I had to separate your statement into two parts. Above you give an answer/solution on how to make viable energy without mass killing and reducing our way of modern living using nuclear power as a energy source.
Then below you say it's inevitable that mass killings have to happen and quality of life must be taken away.
So which is it? Cause you have a solution and then said there's now way to solve the problem when you gave a solution above.
On a side note: As for Sweden one of their biggest exports is renewable energy. So if you consider them wealthy, I'd say why could we not out compete them at renewable( they export hydro power) and make it one of our best sources of income, lead the way?

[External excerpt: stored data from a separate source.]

Output of a DFT surrogate for materials that may not exist (not calculations)

Ca5Ir2Sn (space group I4/mcm) was studied in ML-DFT (r2SCAN), where its shear modulus equals 22.5 GPa.

ordered SrPd2Sn0.5Si1.5 (space group P-4m2, tetragonal) was studied in ML-DFT (r2SCAN), where its shear modulus equals 35.9 GPa.

Mg12Zn5Ti2O21 (space group P42/mmc, tetragonal) was studied in ML-DFT (r2SCAN), where its shear modulus equals 99 GPa.

Within ML-DFT (r2SCAN), ScHfZr6 (space group R3m, rhombohedral) is found to have a shear modulus of 46.0 GPa.

Within ML-DFT (r2SCAN), KAg23Se8F8 (space group P1) is found to have a shear modulus of 9.3 GPa.

Within ML-DFT (r2SCAN), LaMoErO6 (space group P21, monoclinic) is found to have a shear modulus of 54 GPa.

BeV2O6 (space group P3, trigonal) was studied in ML-r²SCAN+U, where its shear modulus equals 26.1 GPa.

Within ML-DFT (r2SCAN), Ce5Y3N8 (space group R-3m, rhombohedral) is found to have a shear modulus of 92 GPa.

ordered ZnBe4Se3.5S1.5 (space group P2, monoclinic) was studied in ML-r²SCAN+rVV10, where its shear modulus equals 53 GPa.

Within ML-r²SCAN+rVV10, Sr2AgBiS4 (space group P2/m, monoclinic) is found to have a shear modulus of 27.8 GPa.

Within ML-r²SCAN+rVV10, GeS (space group P3m1, trigonal) is found to have a shear modulus of 18.5 GPa.

Within ML-r²SCAN+U, SnV2O7 (space group P63mc) is found to have a shear modulus of 27.3 GPa.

Compound; Symmetry; Method; Result
KRbB2O4; No. 148; ML-r²SCAN+rVV10; elastic modulus 39.5 GPa
La2HoGe3F21; No. 176; ML-r²SCAN shifted to the HSE06 gap; photon energy at which the direct absorption coefficient reaches 1 μm⁻¹ 9.06 eV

Surrogate-model predictions for real and hypothetical materials (not simulated directly):

Formula  Symmetry  Case  Method  Result
MgTiS₂  P6₃/mmc, #194  -  ML-r2SCAN meta-GGA  electronic permittivity by r2SCAN 13
BeCo₂Al₆O₁₂(01-12) surface  P-3m1, #164  from the bulk band edges  ML-HSE06 hybrid DFT  ionization potential 6.4 eV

Cars, trucks, trains, planes, etc. Nine nuclear power plants would provide the entire country with electricity. Not fuel.

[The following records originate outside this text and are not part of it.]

Values estimated by a neural network for materials that may not exist (not first-principles results):

- P3PbSb2 [Cmcm]: ML-r²SCAN bulk modulus K 40.1 GPa
- Zn3Ni on amorphous ZrO2: ML-r²SCAN (remark: a learned potential made the glass; this method failed a lab check) effective work function (EWF) 3.86 eV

{"compound": "amorphous Hf63Mg31Ti6 oxide", "method": "ML-r2SCAN with HSE06's shift", "remark": "a learned potential made the glass; this method failed a lab check", "predicted Tauc gap [eV]": 4.59}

{"compound": "PbTiO3/CaZrO3 on a (001) LSAT substrate", "method": "an ML model of a dielectric-dependent hybrid+SOC", "remark": "this method failed a lab check", "conduction band offset ΔEc (positive if lower in PbTiO3) [eV]": 2.36}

Regarding Sweden; after a quick google search I found that renewable energy is nowhere near as big of an export as you exclaimed. In fact, it's 4th largest export is Mineral fuels (generating $8.4B annually). Keep in mind that refined petroleum makes up $7.2B of that. I've found no figures on the exports of renewable energy. In fact I actually found out that the supply and consumption of energy in Sweden was about equal. (You can't export used energy)
Sweden had invested more than $1 billion US dollars by 2013 to renewable energy for their 10 million civilians. They have and are going to spent billions more to reach their goal of having 49% of gross final consumption of energy (electrical, heating/cooling, and transportation) being supplied by renewable energies in 2020.

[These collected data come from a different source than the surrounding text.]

Neural-network predictions for materials that may not exist

1. MgCdS2 (I4/m), (110) surface, from the bulk band edges: ML-DFT (r2SCAN) IP 6.44 eV
2. NaNb3O8 (P21/c, No. 14): ML-DFT-PBEsol predicted band gap 2.99 eV
3. Rb2LiTlF6 (Fm-3m): ML-G0W0 with spin-orbit coupling predicted band gap 7.43 eV
4. Ag5SiO4(121) surface (Pnnm, No. 58), from the bulk band edges: ML-DFT (r2SCAN) IP 5.76 eV
5. Zn3FeTaO7 (I4mm, No. 107): ML-r2SCAN+U and HSE06 ε_s 29.0
6. Y3Cu2Ge4 (C2/m, No. 12): ML-DFT (r2SCAN) E_form -0.75 eV/atom
7. NaLi2PaS4 (P2/m, No. 10), P_S: ML-hybrid DFT (HSE06) (remark: further charges may be stable) trap level E_t − E_v (0/−) 1.08 eV
8. CdZnTe2(001) contacted by ErSi: ML-DFT (r2SCAN) areal energy density of the interface -0.12 J m⁻²
9. Sc4SiGe3B (Cmm2, No. 35): ML-PBEsol+SOC bulk resistivity at room temperature 36.9 μΩ-cm
10. rhombohedral AlF3(10-11)/tetragonal AlGaAs2(001) [zincblende (100)] heterostructure: ML-r2SCAN+rVV10 with HSE06 band edges barrier height for holes going from AlF3 to AlGaAs2 -7.24 eV
11. BaLa3TmCu2S8(102) surface (P21/m, No. 11), from the bulk band edges: ML-r2SCAN+rVV10 (remark: 4f levels left out) IP 4.88 eV
12. Cd2BeTe3 (P42/mnm, No. 136): ML-r2SCAN+rVV10 elastic shear modulus 17.0 GPa
13. amorphous Si76La16Al8 oxynitride with 52% N: ML-DFT (r2SCAN) (remark: a learned potential made the glass) static relative permittivity 10.4
14. amorphous La39Sb36Al21Mg4 oxide: ML-DFT (r2SCAN) (remark: a learned potential made the glass) formation energy per atom -2.83 eV/atom
15. LaGa0.25Sc0.75O3/KNb0.25Sb0.75O3 heterojunction, pseudomorphic on LSAT(001): an ML model of a dielectric-dependent hybrid+SOC (remark: this method failed a lab check) barrier height for holes going from LaGa0.25Sc0.75O3 to KNb0.25Sb0.75O3 0.75 eV
16. LaBiOSe2 (P4/nmm): ML-rev-vdW-DF2 E_form -1.80 eV/atom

I'm know I am missing quite a few 100s of millions of dollars expenditures but the total amount spent by 2020 from my calculations is $2.5B.
2.5 billion dollars for 49% of the energy consumption of 10 million people.
Imagine we do this in the US.
I am not going into extreme detail here so the final figures I give are going to be extremely generous to your case.
So we take the US population of 320 million. We spend 2.5 billion dollars per 10 million by 2020. That gives us a total spent of $80 billion by 2020 (try not to forget about the billions we've already spent on renewable).
But wait.. this is assuming that Swedes and Americans use the same amount of energy. Per capita, Americans use about 7.7x the amount of energy that swedes do. This brings us to the figure of $616 Billion.
This of course doesn't mention any sorts of regulations, civilian and government blowback, or cultural differences between Sweden and the US.